Twenty-five years ago, I was in business school when a professor gave us the assignment of forecasting the global demand for drill bits fifty years into the future. My fellow students and I approached the problem in pretty much the same way, by making assumptions about how the world would be in that time, and what the impact would be on the drill bit marketplace. We’ll be off fossil fuels by then, so no more need for those kinds of drill bits. The population will be much larger, and that will drive demand for hand tools that rely on drill bits. After everyone took their turns providing a number and the rationale behind it, the professor informed us that we were all wrong. The answer, he explained, was that “fifty years from now, the world-wide demand for drill bits will be zero. However, the world-wide demand for holes will be enormous!”
The point of this lesson was twofold. First, that it is myopic to think that people need certain assets; rather what they need is the outcome of that asset. People don’t need cars, they need mobility. Cities don’t need street lights, they need streets that are safe to drive on and walk down at night. People don’t need drill bits, they need holes.
Secondly, that this shift from buying products to buying outcomes would require emerging digital capabilities that we were just beginning to catch glimpses of 25 years ago. These digital capabilities would enable companies to measure, analyze, and adjust their offerings in near real time in order to deliver and quantify their value. Such outcomes may range from guaranteed machine uptimes on factory floors, to actual amounts of energy savings in commercial buildings, to guaranteed crop yields from a specific parcel of farmland.
Half way in, and we certainly appear to be well on our way to realizing that prophecy. Enabled by increasingly rugged, low cost sensors, the physical world is becoming digitized. Over the last 10 years, the digital exhaust from these sensor readings has enabled greater efficiencies, safety, and revenue opportunities.
Companies like Union Pacific were early beneficiaries by analyzing 20 million daily sensor readings that described the temperature and sounds from train wheel bearings. Union Pacific can now predict a derailment with a high degree of confidence more than a week out, which has cut bearing-related derailments by 75 percent and reduced unscheduled maintenance-related delays. Quite an achievement considering that a train derailment can cost upwards of $40M and put lives at risk.
Valmet has traditionally been a manufacturer of pulp grinding machines that produce tissues, glossy paper, cardboard and other paper products. Valmet began instrumenting these machines - which are the size of a football field - to better understand what leads to unplanned downtime and inefficient consumption of machine consumables, such as belts, felts and chemicals.
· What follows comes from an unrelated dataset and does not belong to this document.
Simulation summary

At the r2SCAN ΔSCF on r2SCAN+rVV10 geometries level, an N atom (in C4H13N2Si; bonded to 2 C and Si) of reacted SiH(NMe2)3 (split into C4H13N2Si (on Al and N) and C2H6N (on Al)) on bare AlN (10-10) substrate (1.08 nm⁻² coverage) (remark: not checked against measurements; other products may be lower) shows a N 1s core-level shift relative to N bonded to 2 C and Si in gas-phase SiH(NMe2)3 of -0.24 eV, an initial-state contribution to ΔE_B(N 1s), referenced to the N site with one Si and 2 C neighbors in HSi[N(CH3)2]3(g) of 0.87 eV and a final-state (screening) part of the N 1s shift (relative to N bonded to 2 C and Si in gaseous SiH(NMe2)3) of -1.11 eV. According to transition-state theory on rev-vdW-DF2//r2SCAN+rVV10, the reaction Cl* + H* → HCl(g) (recombinative desorption) at neighbouring atoms of two dimers in one row (Si-Cl and Si-H) on otherwise uncovered Si(001)-2×1 surface, one C atom buried just below the reacting site (surface cell area 2.36 nm²) (remark: r2SCAN+rVV10 missed its lab check on barriers; a bare dimer is flat rather than buckled in some state; a state with two lone dangling bonds may have a lower, spin-polarized form; the products lie above the transition state) has a common logarithm of the reaction rate constant over the barrier (s⁻¹) at T = 400 °C of -4.2, a common logarithm of the reaction rate constant over the barrier (s⁻¹) at T = 600 °C of -0.1, a common logarithm of the reaction rate constant over the barrier (s⁻¹) at T = 800 °C of 2.4 and a common logarithm of the reaction rate constant over the barrier (s⁻¹) at T = 1000 °C of 4.1. According to r2SCAN, zinc-blende SiC (3C, F-43m) containing 4.5×10²⁰ Sn atoms/cm³ in place of 0.926% of the C atoms (periodic dopants in charge state q = 0, undoped lattice parameters from r2SCAN) (remark: not checked against measurements) has a mean Δa/a_0 (free cell) of 0.351 %, a linear lattice strain per unit dopant concentration of 7.84 Å^3 and a computed change in E_g due only to the lattice strain from the dopants of 0.007 eV. According to PBEsol, the (312) twin grain boundary in C11b WSi2 (remark: not checked against measurements) has a grain boundary energy of 2.131 J/m².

Simulation summary

DFT (r2SCAN) run on BaLa2Ta2N6 in I4/mmm finished: crystallographic density Dx = 8.05 g cm⁻³, decomposition energy ΔEd (compound minus competing phases) = 25 meV/atom, E_coh = 6.45 eV per atom, Fermi-level density of states = 0.04 per eV per atom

The resulting data and analytics have led to two new revenue opportunities for Valmet. First, they can deliver a service to clients on how to best optimize the machine for maintenance, which leads to higher uptime for their clients. Second, they are able to quantify the value of their higher priced (and higher quality, as a matter of fact) consumables with respect to life expectancy under actual client operating conditions.
What we are starting to see now is that the industrial IoT leaders are establishing board level goals that go beyond operational efficiencies, safety, and add-on revenue streams to something much more disruptive and fundamentally game changing by selling outcomes.
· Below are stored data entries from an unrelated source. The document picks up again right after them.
| Compound | Space group | Theory | Remark | Result |
|---|---|---|---|---|
| triclinic C10H8ClNO2S | P-1, no. 2 | rVV10 | - | Voigt–Reuss–Hill shear modulus 4.17 GPa; VRH Young's modulus 11.20 GPa; ν_VRH 0.344 |
| HfMnIr2Co2Al2 | P-4m2 | MACE-MPA-0 (machine-learned potential) | - | Voigt–Reuss–Hill shear modulus 77.37 GPa; VRH Young's modulus 205.2 GPa; elastic stiffness c11 325.5 GPa; elastic stiffness c12 87.63 GPa; elastic stiffness c13 177.3 GPa; elastic stiffness c33 232.1 GPa |
| YHf4Mn5 | P4/mmm | PET-OMat-S (machine-learned potential) | - | Voigt–Reuss–Hill shear modulus 47.57 GPa; VRH Young's modulus 121.7 GPa; elastic stiffness c11 174.1 GPa; elastic stiffness c12 60.66 GPa; elastic stiffness c13 55.84 GPa; elastic stiffness c33 140.3 GPa |
| orthorhombic TbNaO2 | Imma, no. 74 | SevenNet-0 (machine-learned potential) | - | Voigt–Reuss–Hill shear modulus 61.92 GPa; VRH Young's modulus 154.6 GPa; highest zone-center phonon frequency of the computed cell 511.8 cm-1; ΔE vs. R-3m order 81.61 meV per atom; ν_VRH 0.249; polycrystalline longitudinal elastic wave velocity vl 5.356 km s⁻¹ |
| tetragonal CrAgCuO4 | I-4, no. 82 | PET-MAD-S 1.6 (machine-learned potential) | - | Voigt–Reuss–Hill shear modulus 9.18 GPa; VRH Young's modulus 26.30 GPa; elastic stiffness c11 84.58 GPa; elastic stiffness c12 55.07 GPa; elastic stiffness c13 62.45 GPa; elastic stiffness c33 63.65 GPa |
| CdGeI4 | C2/m | BEEF-vdW | - | Voigt–Reuss–Hill shear modulus 5.49 GPa; VRH Young's modulus 14.18 GPa; ν_VRH 0.292 |
| orthorhombic PdO2F | C2221, no. 20 | PET-OMat-S (machine-learned potential) | - | Voigt–Reuss–Hill shear modulus 21.89 GPa; VRH Young's modulus 55.63 GPa; ν_VRH 0.271; polycrystalline longitudinal elastic wave velocity vl 3.623 km s⁻¹; transverse elastic wave velocity in the polycrystal 2.031 km s⁻¹; Debye temperature derived from elastic moduli 291.4 K |
| Na2Ge4O9 | Pca21 | SevenNet-0 (machine-learned potential) | - | Voigt–Reuss–Hill shear modulus 30.97 GPa; VRH Young's modulus 80.86 GPa; ν_VRH 0.306; polycrystalline longitudinal elastic wave velocity vl 5.153 km s⁻¹; transverse elastic wave velocity in the polycrystal 2.726 km s⁻¹; Debye temperature derived from elastic moduli 388.2 K |
| Rb4CsI5 | Immm | r²SCAN | - | Voigt–Reuss–Hill shear modulus 5.22 GPa; VRH Young's modulus 13.47 GPa; ν_VRH 0.289; polycrystalline longitudinal elastic wave velocity vl 2.240 km s⁻¹; transverse elastic wave velocity in the polycrystal 1.219 km s⁻¹ |
| NiPdSi | P4/nmm | MACE-MPA-0 (machine-learned potential) | - | Voigt–Reuss–Hill shear modulus 48.56 GPa; VRH Young's modulus 131.7 GPa; elastic stiffness c11 227.1 GPa; elastic stiffness c12 128.2 GPa; elastic stiffness c13 109.1 GPa; elastic stiffness c33 226.0 GPa |
| monoclinic SnCaK2Se4 | P2/m, no. 10 | PET-MAD-S 1.6 (machine-learned potential) | - | Voigt–Reuss–Hill shear modulus 21.70 GPa; VRH Young's modulus 53.81 GPa; ν_VRH 0.240; polycrystalline longitudinal elastic wave velocity vl 3.982 km s⁻¹; transverse elastic wave velocity in the polycrystal 2.329 km s⁻¹; Debye temperature derived from elastic moduli 251.2 K |
| orthorhombic YSrF5 | Immm, no. 71 | PET-MAD-S 1.6 (machine-learned potential) | - | Voigt–Reuss–Hill shear modulus 17.93 GPa; VRH Young's modulus 48.93 GPa; ν_VRH 0.364; polycrystalline longitudinal elastic wave velocity vl 5.067 km s⁻¹; transverse elastic wave velocity in the polycrystal 2.342 km s⁻¹; Debye temperature derived from elastic moduli 290.8 K |
| rhombohedral TaYMg2O6 | R3, no. 146 | PBEsol | - | Voigt–Reuss–Hill shear modulus 77.25 GPa; VRH Young's modulus 197.1 GPa; elastic stiffness c11 270.9 GPa; elastic stiffness c12 117.7 GPa; elastic stiffness c13 83.51 GPa |
| Fe2CoPd3Ni2 | R3m | EAM (force field) | - | Voigt–Reuss–Hill shear modulus 51.35 GPa; VRH Young's modulus 139.1 GPa; elastic stiffness c11 250.3 GPa; elastic stiffness c12 125.0 GPa; elastic stiffness c13 104.9 GPa; elastic stiffness c33 267.4 GPa |
| orthorhombic Cu2Ba3O5 | Immm, no. 71 | CHGNet 0.3.0 (machine-learned potential) | - | Voigt–Reuss–Hill shear modulus 36.19 GPa; VRH Young's modulus 95.33 GPa; ν_VRH 0.317; polycrystalline longitudinal elastic wave velocity vl 4.698 km s⁻¹; transverse elastic wave velocity in the polycrystal 2.431 km s⁻¹; Debye temperature derived from elastic moduli 316.4 K |
| MgMnRu4Ga2 | Immm | PET-OMat-S (machine-learned potential) | - | Voigt–Reuss–Hill shear modulus 84.16 GPa; VRH Young's modulus 218.1 GPa; highest zone-center phonon frequency of the computed cell 341.0 cm-1; relative energy vs. the P4/mmm ordering with 100% heteroatomic pairs 2.806 meV per atom; ν_VRH 0.296; polycrystalline longitudinal elastic wave velocity vl 5.599 km s⁻¹ |
| ZrPt6Cu | P4/mmm | PET-MAD-S 1.6 (machine-learned potential) | - | Voigt–Reuss–Hill shear modulus 75.22 GPa; VRH Young's modulus 199.0 GPa; elastic stiffness c11 264.4 GPa; elastic stiffness c12 137.4 GPa; elastic stiffness c13 153.5 GPa; elastic stiffness c33 270.1 GPa |
| tetragonal MnY3O | P4/mbm, no. 127 | PET-OMat-S (machine-learned potential) | - | Voigt–Reuss–Hill shear modulus 29.14 GPa; VRH Young's modulus 76.48 GPa; elastic stiffness c11 130.1 GPa; elastic stiffness c12 23.95 GPa; elastic stiffness c13 58.67 GPa; elastic stiffness c33 74.66 GPa |
| Au2Al2SeTe3 | C2 | SevenNet-0 (machine-learned potential) | - | Voigt–Reuss–Hill shear modulus 10.89 GPa; VRH Young's modulus 30.39 GPa; ν_VRH 0.396; polycrystalline longitudinal elastic wave velocity vl 3.143 km s⁻¹; transverse elastic wave velocity in the polycrystal 1.306 km s⁻¹; Debye temperature derived from elastic moduli 142.2 K |
| rhombohedral HgPtF6 | R-3, no. 148 | SevenNet-l3i5+D3(BJ) (machine-learned potential) | - | Voigt–Reuss–Hill shear modulus 11.04 GPa; VRH Young's modulus 30.26 GPa; elastic stiffness c11 54.65 GPa; elastic stiffness c12 28.76 GPa; elastic stiffness c13 33.61 GPa; elastic stiffness c33 51.13 GPa |
| monoclinic Pt2SnWS8 | C2/m, no. 12 | PET-OMat-S (machine-learned potential) | - | Voigt–Reuss–Hill shear modulus 23.46 GPa; VRH Young's modulus 59.34 GPa; ν_VRH 0.265; polycrystalline longitudinal elastic wave velocity vl 3.522 km s⁻¹; transverse elastic wave velocity in the polycrystal 1.993 km s⁻¹; Debye temperature derived from elastic moduli 234.7 K |
| rhombohedral CaBaAsBr | R-3m, no. 166 | PBEsol | - | Voigt–Reuss–Hill shear modulus 13.71 GPa; VRH Young's modulus 35.94 GPa; elastic stiffness c11 52.37 GPa; elastic stiffness c12 30.96 GPa; elastic stiffness c13 24.41 GPa |
| InGa3BAs5 | R3m | PET-MAD-S 1.6 (machine-learned potential) | - | Voigt–Reuss–Hill shear modulus 41.36 GPa; VRH Young's modulus 103.5 GPa; elastic stiffness c11 123.4 GPa; elastic stiffness c12 40.64 GPa; elastic stiffness c13 34.33 GPa; elastic stiffness c33 160.0 GPa |
| AgVF6 | R-3 | r²SCAN | - | Voigt–Reuss–Hill shear modulus 8.78 GPa; VRH Young's modulus 22.98 GPa; elastic stiffness c11 32.90 GPa; elastic stiffness c12 9.36 GPa; elastic stiffness c13 16.40 GPa |
| tetragonal AlAuS2 | P42/m, no. 84 | PET-MAD-S 1.6 (machine-learned potential) | - | Voigt–Reuss–Hill shear modulus 7.79 GPa; VRH Young's modulus 19.51 GPa; elastic stiffness c11 15.58 GPa; elastic stiffness c12 4.27 GPa; elastic stiffness c13 8.56 GPa; elastic stiffness c33 73.35 GPa |
| tetragonal Sc2CS | P-4m2, no. 115 | PET-OMat-S (machine-learned potential) | - | Voigt–Reuss–Hill shear modulus 28.37 GPa; VRH Young's modulus 76.71 GPa; elastic stiffness c11 144.8 GPa; elastic stiffness c12 36.73 GPa; elastic stiffness c13 72.08 GPa; elastic stiffness c33 128.0 GPa |
| tetragonal Ni8AuRhV2 | P-4m2, no. 115 | MACE-MPA-0 (machine-learned potential) | - | Voigt–Reuss–Hill shear modulus 94.96 GPa; VRH Young's modulus 249.2 GPa; elastic stiffness c11 364.6 GPa; elastic stiffness c12 146.9 GPa; elastic stiffness c13 164.1 GPa; elastic stiffness c33 311.8 GPa |
| trigonal NiLaO6I | P312, no. 149 | PBEsol | - | Voigt–Reuss–Hill shear modulus 49.74 GPa; VRH Young's modulus 132.8 GPa; elastic stiffness c11 218.5 GPa; elastic stiffness c12 118.8 GPa; elastic stiffness c13 93.25 GPa; elastic stiffness c33 174.3 GPa |
| monoclinic IrCs4S4 | C2/m, no. 12 | PBEsol | not the ground state | Voigt–Reuss–Hill shear modulus 7.61 GPa; VRH Young's modulus 19.84 GPa; maximum spin magnetic moment on a single atom 1.225 μ_B; ν_VRH 0.304; polycrystalline longitudinal elastic wave velocity vl 2.428 km s⁻¹; transverse elastic wave velocity in the polycrystal 1.287 km s⁻¹ |
| La2GaAl2Sb | P-6m2 | PET-MAD-S 1.6 (machine-learned potential) | - | Voigt–Reuss–Hill shear modulus 32.33 GPa; VRH Young's modulus 83.56 GPa; elastic stiffness c11 112.6 GPa; elastic stiffness c12 55.73 GPa; elastic stiffness c13 45.50 GPa; elastic stiffness c33 91.03 GPa |
| Sn3HfSSe7 | Cm | r2SCAN+rVV10 | - | Voigt–Reuss–Hill shear modulus 19.55 GPa; VRH Young's modulus 48.85 GPa; ν_VRH 0.249 |
| hexagonal ZnCdMgSe3 | P63mc, no. 186 | MACE-MPA-0 (machine-learned potential) | - | Voigt–Reuss–Hill shear modulus 17.55 GPa; VRH Young's modulus 46.67 GPa; elastic stiffness c11 69.93 GPa; elastic stiffness c12 36.77 GPa; elastic stiffness c13 28.12 GPa; elastic stiffness c33 85.03 GPa |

Companies like Monsanto are moving from selling products like seeds and fertilizers, to precision agriculture where crop yields are maximized. By connecting smart farm equipment such as tractors, tillers and seeders with data on weather, soil conditions, and crop health, Monsanto can measure, analyze, and adjust activities like when and how a farmer ploughs his field, how deep to plant the seed, and spacing of plants in a row. Crops have their best chance to reach their highest potential when data from billions of events, coupled with combinations of analytic techniques involving statistics, machine learning, and graph analysis aid farm management practices.